Die Hard / Miguel Iturria Savon

There are pathetic and laughable reports, which seem to be the result of manipulation and the desire to perpetuate at all costs by certain figures of the state, without looking at their reflection in the mirror. This is the case of Fidel Castro being in the Guinness Book of World Records for being “the person who has most often survived assassination attempts,” a total of 638, as reported by the official website Cubadebate.cu, and picked up by the international media days later.

The review supports the negotiating power of the legitimizers of the retired tyrant, who didn’t manage to get the Nobel Peace Prize for the ailing warrior, but managed to slip his name into the Guinness book for 2011. Something is better than nothing, right?

The whole thing is laughable because the cubiche authorities didn’t even mention the awarded Guinness records, despised as frivolous and decadent by Fidel Castro himself, who designated his brother Raul as his successor after 47 years of ruling the island as a medieval fiefdom (1959 to 2006).

Before the funeral record of F. Castro, movie lovers will remember the actor Bruce Wells and his amazing fight for life in Die Hard.

Before the mortuary record of F. Castro, friends will be remembering the movie actor Bruce Wells and his amazing fight for life in the film Die Hard. Meanwhile, fans of mathematics, aided by a calculator, will look at the accounts. If the failed attacks are true, someone tried to send the Caribbean patriarch to hell approximately 13.7 times per year in fewer than five decades, which is equivalent to 1.13 times a month and 0.03 times a day. Tough old guy, eh!

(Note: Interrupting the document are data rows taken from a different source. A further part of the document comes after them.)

Computed properties of MgHg7Te8 (I-42m)

This crystal was derived from MgCd7Te8 (I-42m; itself made from CdTe by substitution) by replacing Cd by Hg.

How was it computed?
Structure relaxed by r2SCAN in the program VASP. Also run on that structure: the hybrid HSE06 (VASP). Relaxed separately: PBEsol (VASP) and the machine-learned potential PET-OMAD-S.

Computing times, on virtual CPUs of a shared AMD EPYC server
Method | k-points | One run
r2SCAN (VASP) | 4×4×4 | not given
r2SCAN (GPAW) | 4×4×4 | 42 min on 8 CPUs
PBEsol (VASP) | 4×4×4 | not given
TM (VASP) | 4×4×4 | not given
r2SCAN0 (VASP) | 2×2×2 | not given
HSE06 (VASP) | 2×2×2 | not given
PET-OMAD-S | n/a | under 1 s on 1 CPU
One run is the wall time to compute the 16-atom cell from scratch, at fixed geometry with those k-points, plus any analysis of its bands, orbitals and charges, which differs between methods.

Spin-orbit coupling is left out of the properties listed below, though the crystal holds Hg and Te.

Where are the atoms?
data_MgHg7Te8
_symmetry_space_group_name_H-M 'I-42m'
_symmetry_Int_Tables_number 121
_cell_length_a 6.565
_cell_length_b 6.565
_cell_length_c 26.242
_cell_angle_alpha 90
_cell_angle_beta 90
_cell_angle_gamma 90
loop_
_atom_site_label
_atom_site_fract_x
_atom_site_fract_y
_atom_site_fract_z
Mg1 0 0 0.5
Hg1 0 0 0.2508
Hg2 0 0.5 0.1245
Hg3 0 0 0
Te1 0.2469 0.2469 0.4385
Te2 0.2489 0.2489 0.1872

Mg has 4 Te at 2.80 Å; Hg has 4 Te at 2.84 to 2.85 Å.

What does the calculation predict?
Property | Method and value
Band gap (eV) | r2SCAN gives 0.00, HSE06 gives 0.28, PBEsol gives 0.00
Formation energy (eV/atom) | r2SCAN gives −0.297, PBEsol gives −0.224, PET-OMAD-S gives −0.216
Volume per atom (Å³) | r2SCAN gives 35.34, PBEsol gives 34.45, PET-OMAD-S gives 34.48

It has no band gap in r2SCAN. r2SCAN0 typically makes a semiconductor's gap 0.7 eV too wide. The hybrid r2SCAN0 in the program VASP disagrees on the band gap, giving 0.90 eV.

What is known of its stability?
At 0 K, PET-OMAD-S finds a vibration that is very soft or unstable.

There will be no lack of those who now evoke the adventures of Pinocchio and his immersion in the belly of the whale — the CIA for Castro. So many of the followers of the rationalist Descartes will be smiling with disdain thinking of the hypothesis of absolute doubt.

Because it is difficult to imagine a subject with more lives than the cat, some will think of a kitty in a municipal pound, which he would need more than nine lives to steal the dogs’ food without suffering an injury, as F. Castro, unlike general of Independence Antonio Maceo, does not exhibit even a scratch despite his military adventures and long stay on the throne.  Would they have asked for a certificate of injury by some of the 638 attacks?

If memory serves, the new Guinness Prize Winner is an amazing guy. Who does not remember his invention of dwarf cows that gave more than 200 liters of milk a day? Or his successes in the country’s sugar production, which reached a million tons per year instead of the prior eight million and reduced the number of sugar mills from 163 to 42. Or the Commander’s effort to replace the production of fruits and vegetables by the daring plan to grow coffee in a “Havana Cordon,” though coffee refused to germinate in Havana. We recall that the “historic leader” concerned about citizen order, multiplied the number of prisons on the island from 14 to 200; he reduced the cattle population of six million head to just one million, a triumph comparable to the taking over of the countryside by the marabou weed and the disappearance of thousands of opponents and rafters so he might govern without problems.

Yes, in addition to Tribune of the People, Ineffable Wizard and Universal Prophet, Fidel Castro was a tough guy to kill. He was so secure that he walked around the island with a regiment of guards and snipers. When he traveled abroad he took his own bed, food and the palace cook, rented three floors in a luxury hotel and brought along hundreds of bodyguards in a plane bigger than his. Could that be why the bad guys from the CIA forgot about him in July 2006?